Task to complete -
In the setup text on the AWS OpenTelemetry Lambda Layer below, which layer is described as required for async export? Please give only its name.

Text shown -
---

Setup: Using AWS OpenTelemetry Lambda Layer

Step 1: Add Lambda Layers

For Node.js:

# ARN format (region-specific)
arn:aws:lambda:<region>:901920570463:layer:aws-otel-nodejs-<arch>-ver-1-18-1:4

# Example: us-east-1, x86_64
arn:aws:lambda:us-east-1:901920570463:layer:aws-otel-nodejs-amd64-ver-1-18-1:4

For Python:

arn:aws:lambda:<region>:901920570463:layer:aws-otel-python-<arch>-ver-1-25-0:3

For Java:

arn:aws:lambda:<region>:901920570463:layer:aws-otel-java-wrapper-<arch>-ver-1-32-0:3

Collector Extension Layer (required for async export):

arn:aws:lambda:<region>:901920570463:layer:aws-otel-collector-<arch>-ver-0-102-1:1

Step 2: Configure Environment Variables

Essential Variables:

# Service identification
OTEL_SERVICE_NAME=my-lambda-function

# Export configuration (HTTP recommended for Lambda)

---

Source material -

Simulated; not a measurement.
{"formula": "CaGeO3", "space_group": "Pnma", "property": "the elastic constants, and the bulk, shear and Young's moduli", "method": {"name": "small strains, starting from the crystal as relaxed in r²SCAN", "program": "our DFT code", "run_in": "r²SCAN", "as_run": ["Our DFT code strained the relaxed crystal, in r²SCAN."], "in_general": "The cell is strained slightly along each independent direction, its atoms are relaxed, and the elastic constants are read from the stresses, in the ground state's own method and magnetic order. The moduli are Hill's means for a dense polycrystal at 0 K. They say how a perfect crystal gives at first, and nothing of when it yields or breaks. Our DFT code, VASP or ABINIT gives the forces and stresses, and our own scripts fit the constants to them. Outside our DFT code they also relax the atoms, and they correct VASP's stress for its cutoff."}, "notes": ["Our DFT code strained the relaxed crystal, in r²SCAN."], "structure": {"cell": {"a": 5.285, "b": 7.449, "c": 5.261}, "sites": [["Ca", "4c", 0.035, 0.25, 0.493], ["Ge", "4a", 0, 0, 0], ["O", "4c", 0.4882, 0.25, 0.5676], ["O", "8d", 0.2145, 0.5351, 0.7136]], "relaxed_in": "r²SCAN", "starting_structure": "a calculated one from the Materials Project"}, "values": {"bulk_modulus_in_GPa": 199, "shear_modulus_in_GPa": 116, "Young's_modulus_in_GPa": 292}, "notes_on_the_results": {"notes": ["Elastic constants in GPa (atoms relaxed under strains of about 1%, x along a and y in the plane of a and b): C₁₁ = 341, C₁₂ = 127, C₁₃ = 113, C₂₂ = 333, C₂₃ = 146, C₃₃ = 348, C₄₄ = 134, C₅₅ = 95.5, C₆₆ = 150.", "A polycrystal, by Hill's mean: bulk modulus 199 GPa, shear modulus 116 GPa, Young's modulus 292 GPa, Poisson's ratio 0.26."]}, "run_times": {"this_calculation": ["Our DFT code, r²SCAN relaxation in a fixed cell for the elastic constants, 7 runs (20 atoms, 96 k-points): from 17 s (3 steps) to 90 s (5 steps) on 4 vCPUs, summing to 4.2 min."]}}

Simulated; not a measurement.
{"formula": "YAu4Zn", "space_group": "C2/m", "property": "plasma frequency and Fermi velocity", "method": {"name": "r²SCAN", "program": "The DFT code and BoltzTraP2 26.3.1", "known_error": "In our tests on 28 metals, its plasma frequencies missed the measured ones by 13% in the median and were mostly too high, most of all in the magnets Fe and FeSn, at 1.7 and 2.6 times the measured."}, "notes": ["BoltzTraP2 interpolated the bands from 5348 irreducible k-points. The sums over the Fermi surface are at 300 K, without spin–orbit coupling. The plasma frequency is Drude's, unscreened. All electrons are taken to have one mean free path λ, which isn't calculated. Correlations that make electrons heavier are left out."], "values": {"plasma_frequency_eV": 4.58, "rms_fermi_velocity_1e5_m_per_s": 6.69, "resistivity_times_mean_free_path_1e-16_ohm_m2": 16.9, "lowest_plasma_frequency_eV": 3.97, "highest_plasma_frequency_eV": 5.26, "resistivity_times_mean_free_path_along_best_axis_1e-16_ohm_m2": 13.5, "resistivity_times_mean_free_path_along_worst_axis_1e-16_ohm_m2": 21.1}, "structure": {"cell": {"a": 8.01, "b": 6.554, "c": 8.96, "beta": 93.29}, "sites": [["Y", "4i", 0.1855, 0, 0.7996], ["Au", "4g", 0, 0.2929, 0], ["Au", "4i", 0.2201, 0, 0.1311], ["Au", "8j", 0.1151, 0.2154, 0.3875], ["Zn", "4i", 0.3961, 0, 0.3803]], "relaxed_in": "r²SCAN", "starting_structure": "a calculated one from the Alexandria database"}, "ground_state": {"method": "r²SCAN", "program": "dft", "energy_above_hull_meV_per_atom": 68, "magnetic_order": "none"}, "notes_on_the_results": {"notes": ["The plasma frequency is 5.26 eV along b, 4.43 at 3° from [101] and 3.97 at 10° from [10−1], with a root mean square of 4.58. On their own k-mesh, these sums have 0.35 states per eV and atom at the Fermi level.", "The resistivity times λ is 13.5 × 10⁻¹⁶ Ω m² along b, 17.8 at 6° from [101] and 21.1 at 12° from [10−1], with a harmonic mean of 16.9."]}, "run_times": {"this_property": ["r²SCAN single point with band energies, 16 runs (12 atoms, 216 k-points): from 28 s (bands at 95 k-points) to 81 s (bands at 598 k-points) on 16 vCPUs (Intel Xeon), summing to 13 min.", "BoltzTraP2, band interpolation and Boltzmann transport, 4 runs (12 atoms, 6 bands): from 7 s (267 irreducible k-points) to 15 s (1,794 irreducible k-points) on 4 vCPUs (AMD EPYC), summing to 38 s.", "BoltzTraP2, band interpolation and Boltzmann transport (12 atoms, 6 bands, 5,348 irreducible k-points): 60 s on 32 vCPUs (AMD EPYC).", "Together these used 4.0 vCPU-hours."]}}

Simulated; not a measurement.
{"formula": "HfS2", "space_group": "Fd-3m", "property": "elastic stiffness", "method": {"name": "r²SCAN, from the stresses under strains of about 1% with the atoms relaxed, at 0 K", "program": "dft", "known_error": "In our tests of r²SCAN on semiconductors and insulators without moments, the bulk modulus was typically 6% from the measured one (167 crystals), and the shear modulus 4%, mostly too high (57)."}, "notes": ["The constants are the independent ones, in Voigt's notation.", "The first three moduli are a polycrystal's, as Hill's means of Reuss's and Voigt's bounds, and they give the sound speeds and the Debye temperature. The hydrostatic bulk modulus is a single crystal's, in the limit of zero pressure. The minimum conductivity is Cahill's estimate of what vibrations alone would carry in the same solid fully disordered, at high temperature, and isn't the crystal's.", "An elastically stable crystal can still have unstable vibrations.", "The values leave out spin–orbit coupling."], "structure": {"origin_choice": 2, "cell": {"a": 10.359}, "sites": [["Hf", "16c", 0, 0, 0], ["S", "32e", 0.246, 0.246, 0.246]], "relaxed_in": "r²SCAN", "starting_structure": "a calculated one from the Alexandria database"}, "values": {"bulk_modulus_GPa": 47.9, "shear_modulus_GPa": 33.2, "young_modulus_GPa": 80.9, "poisson_ratio": 0.22, "elastically_stable": true, "elastic_constants_GPa": {"C11": 79.4, "C12": 32.2, "C44": 41.7}, "density_g_per_cm3": 5.8, "hydrostatic_bulk_modulus_GPa": 47.9, "bulk_modulus_bounds_GPa": [47.9, 47.9], "shear_modulus_bounds_GPa": [31.9, 34.5], "universal_anisotropy_index": 0.4, "bulk_over_shear_modulus": 1.44, "young_moduli_along_x_y_z_GPa": [60.8, 60.8, 60.8], "linear_compressibilities_along_x_y_z_per_TPa": [6.95, 6.95, 6.95], "longitudinal_sound_speed_km_per_s": 3.99, "transverse_sound_speed_km_per_s": 2.39, "mean_sound_speed_km_per_s": 2.65, "debye_temperature_K": 276, "minimum_lattice_thermal_conductivity_W_per_m_K": 0.6}, "measured": ["Measured on HfS2 (P-3m1): bulk modulus 31.9 GPa.", "Measured on HfS2 (hexagonal, P-3m1): density 6 g/cm³.", "Measured on HfS2 (P-3m1): density 6.03 g/cm³."], "ground_state": {"method": "r²SCAN", "program": "dft", "energy_above_hull_meV_per_atom": 9, "magnetic_order": "none"}, "notes_on_the_results": {"notes": ["The remaining notes are on the crystal's structure and ground state.", "The crystal lies 9 meV per atom above another structure of this formula, one from the Materials Project in space group P-3m1.", "At its size, the gap in r²SCAN is typically 20 to 40% too narrow, by our tests, and can be under half the real one."]}, "run_times": {"this_property": ["r²SCAN relaxation in a fixed cell for the elastic constants, 3 runs (12 atoms, 6×6×6 k-mesh): from 6 s (1 step) to 15 s (3 steps) on 16 vCPUs (AMD EPYC), summing to 34 s."]}}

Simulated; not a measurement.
{"formula": "In5Bi2", "space_group": "C2/m", "property": "pair of antisites", "of": {"defect": "Bi and In on each other's sites", "charge": 0}, "method": {"name": "r²SCAN+rVV10 supercell, relaxed in a fixed cell", "program": "dft", "known_error": "It wasn't checked against measurement; in our tests larger cells changed it by up to 0.52 eV, and may change it by more where the two atoms aren't neighbours or leave their sites."}, "notes": ["An element's sites are numbered in the order in which the structure lists them.", "The values leave out spin–orbit coupling."], "caution": "The crystal's structure or ground state is in some doubt; see the notes after the results.", "structure": {"cell": {"a": 16.36, "b": 6.802, "c": 7.671, "beta": 112.56}, "sites": [["In", "4g", 0, 0.2568, 0], ["In", "4i", 0.13, 0, 0.8661], ["In", "4i", 0.4364, 0, 0.6101], ["In", "8j", 0.2146, 0.2744, 0.2776], ["Bi", "4i", 0.0874, 0, 0.423], ["Bi", "4i", 0.3379, 0, 0.1626]], "relaxed_in": "r²SCAN+rVV10", "starting_structure": "a calculated one, made by putting other elements into a structure from the Materials Project or the Crystallography Open Database and relaxing it with the learned potential PET-OMat"}, "values": {"energy_to_exchange_two_nearby_atoms_eV": null}, "ground_state": {"method": "r²SCAN+rVV10", "program": "dft", "energy_above_hull_meV_per_atom": 63, "magnetic_order": "none"}, "notes_on_the_results": {"notes": ["Its energy isn't settled. Of the 28 atoms over 5.1 Å away, it moves 19 by more than the 0.5 Å that is allowed. The largest such move is Bi's 1.89 Å, so the supercell may be too small for it, or the crystal unstable. The crystal itself has a lower form, into which the defect lets it relax. With both atoms back on their own sites, the supercell of 56 atoms relaxes to 4 meV per atom under the crystal, or 0.23 eV in all. There In has moved furthest, by 2.08 Å, and to within 0.1 Å the space group is P1. In a metal, so small a gain may come from the sampling of k-points. In a supercell of 56 atoms that repeats every 10.3 Å, the calculation gave −0.17 eV for the exchange of Bi1–In4 (3.52 Å). The swap is set against the supercell relaxed without it, which lies 0.23 eV under the undistorted crystal. A lone swap's energy in this crystal may be very different, so nothing here counts as a value. A learned potential (PET-OMat) gave DFT its first guess.", "The remaining notes are on the crystal's structure and ground state.", "The crystal's relaxation moved far from the starting structure.", "Started from a learned potential's guess instead, DFT relaxes the crystal into another form, with space group C2/m and 28.24 Å³ per atom, which is 24 meV per atom lower, and which the energy above the hull doesn't count."]}, "run_times": {"this_property": ["The learned potential PET-OMat, relaxations of a supercell with an antisite pair (56 atoms, 13 defect positions): 3.0 min on 16 vCPUs (AMD EPYC).", "r²SCAN+rVV10 relaxation in a fixed cell, 17 runs (56 atoms, 12 k-points): from 93 s (8 steps) to 10 min (24 steps) on 16 vCPUs, summing to 74 min.", "r²SCAN+rVV10 single point, 6 runs: from 30 s (14 atoms, 384 k-points) to 8.9 min (56 atoms, 96 k-points) on 16 vCPUs, summing to 30 min.", "r²SCAN+rVV10 single point (14 atoms, 48 k-points): 15 s on 4 vCPUs (Intel Xeon).", "Together these used 28 vCPU-hours.", "Its runs, timed or not, include those on the perfect crystal."]}}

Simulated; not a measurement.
{"formula": "Ca2Pd5Zn2In", "space_group": "P4/mbm", "property": "plasma frequency and Fermi velocity", "method": {"name": "r²SCAN", "program": "The DFT code and BoltzTraP2 26.3.1", "known_error": "In our tests on 28 metals, its plasma frequencies missed the measured ones by 13% in the median and were mostly too high, most of all in the magnets Fe and FeSn, at 1.7 and 2.6 times the measured."}, "notes": ["BoltzTraP2 interpolated the bands from 1053 irreducible k-points. The sums over the Fermi surface are at 300 K, without spin–orbit coupling. The plasma frequency is Drude's, unscreened. All electrons are taken to have one mean free path λ, which isn't calculated. Correlations that make electrons heavier are left out."], "structure": {"cell": {"a": 9.779, "c": 3.712}, "sites": [["Ca", "4g", 0.1751, 0.6751, 0], ["Pd", "2c", 0, 0.5, 0.5], ["Pd", "8j", 0.0675, 0.2069, 0.5], ["Zn", "4g", 0.3775, 0.8775, 0], ["In", "2a", 0, 0, 0]], "relaxed_in": "r²SCAN", "starting_structure": "a calculated one from the Alexandria database"}, "values": {"plasma_frequency_eV": 4.1, "rms_fermi_velocity_1e5_m_per_s": 6.22, "resistivity_times_mean_free_path_1e-16_ohm_m2": 19.5, "lowest_plasma_frequency_eV": 3.37, "highest_plasma_frequency_eV": 5.26, "resistivity_times_mean_free_path_along_best_axis_1e-16_ohm_m2": 13.1, "resistivity_times_mean_free_path_along_worst_axis_1e-16_ohm_m2": 25.9}, "ground_state": {"method": "r²SCAN", "program": "dft", "energy_above_hull_meV_per_atom": 3, "magnetic_order": "none"}, "notes_on_the_results": {"notes": ["The plasma frequency is 3.37 eV in the ab plane and 5.26 along c, with a root mean square of 4.10. On their own k-mesh, these sums have 0.29 states per eV and atom at the Fermi level.", "The resistivity times λ is 25.9 × 10⁻¹⁶ Ω m² in the ab plane and 13.1 along c, with a harmonic mean of 19.5."]}, "run_times": {"this_property": ["r²SCAN single point with band energies, 10 runs (20 atoms, 126 k-points): from 22 s (bands at 36 k-points) to 3.3 min (bands at 320 k-points) on 16 vCPUs, summing to 10 min.", "BoltzTraP2, band interpolation and Boltzmann transport, 5 runs (20 atoms, 9 bands): from 6 s (36 irreducible k-points) to 16 s (1,053 irreducible k-points) on 4 vCPUs (AMD EPYC), summing to 45 s.", "Together these used 2.8 vCPU-hours."]}}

---

Solution to this task -
Collector Extension Layer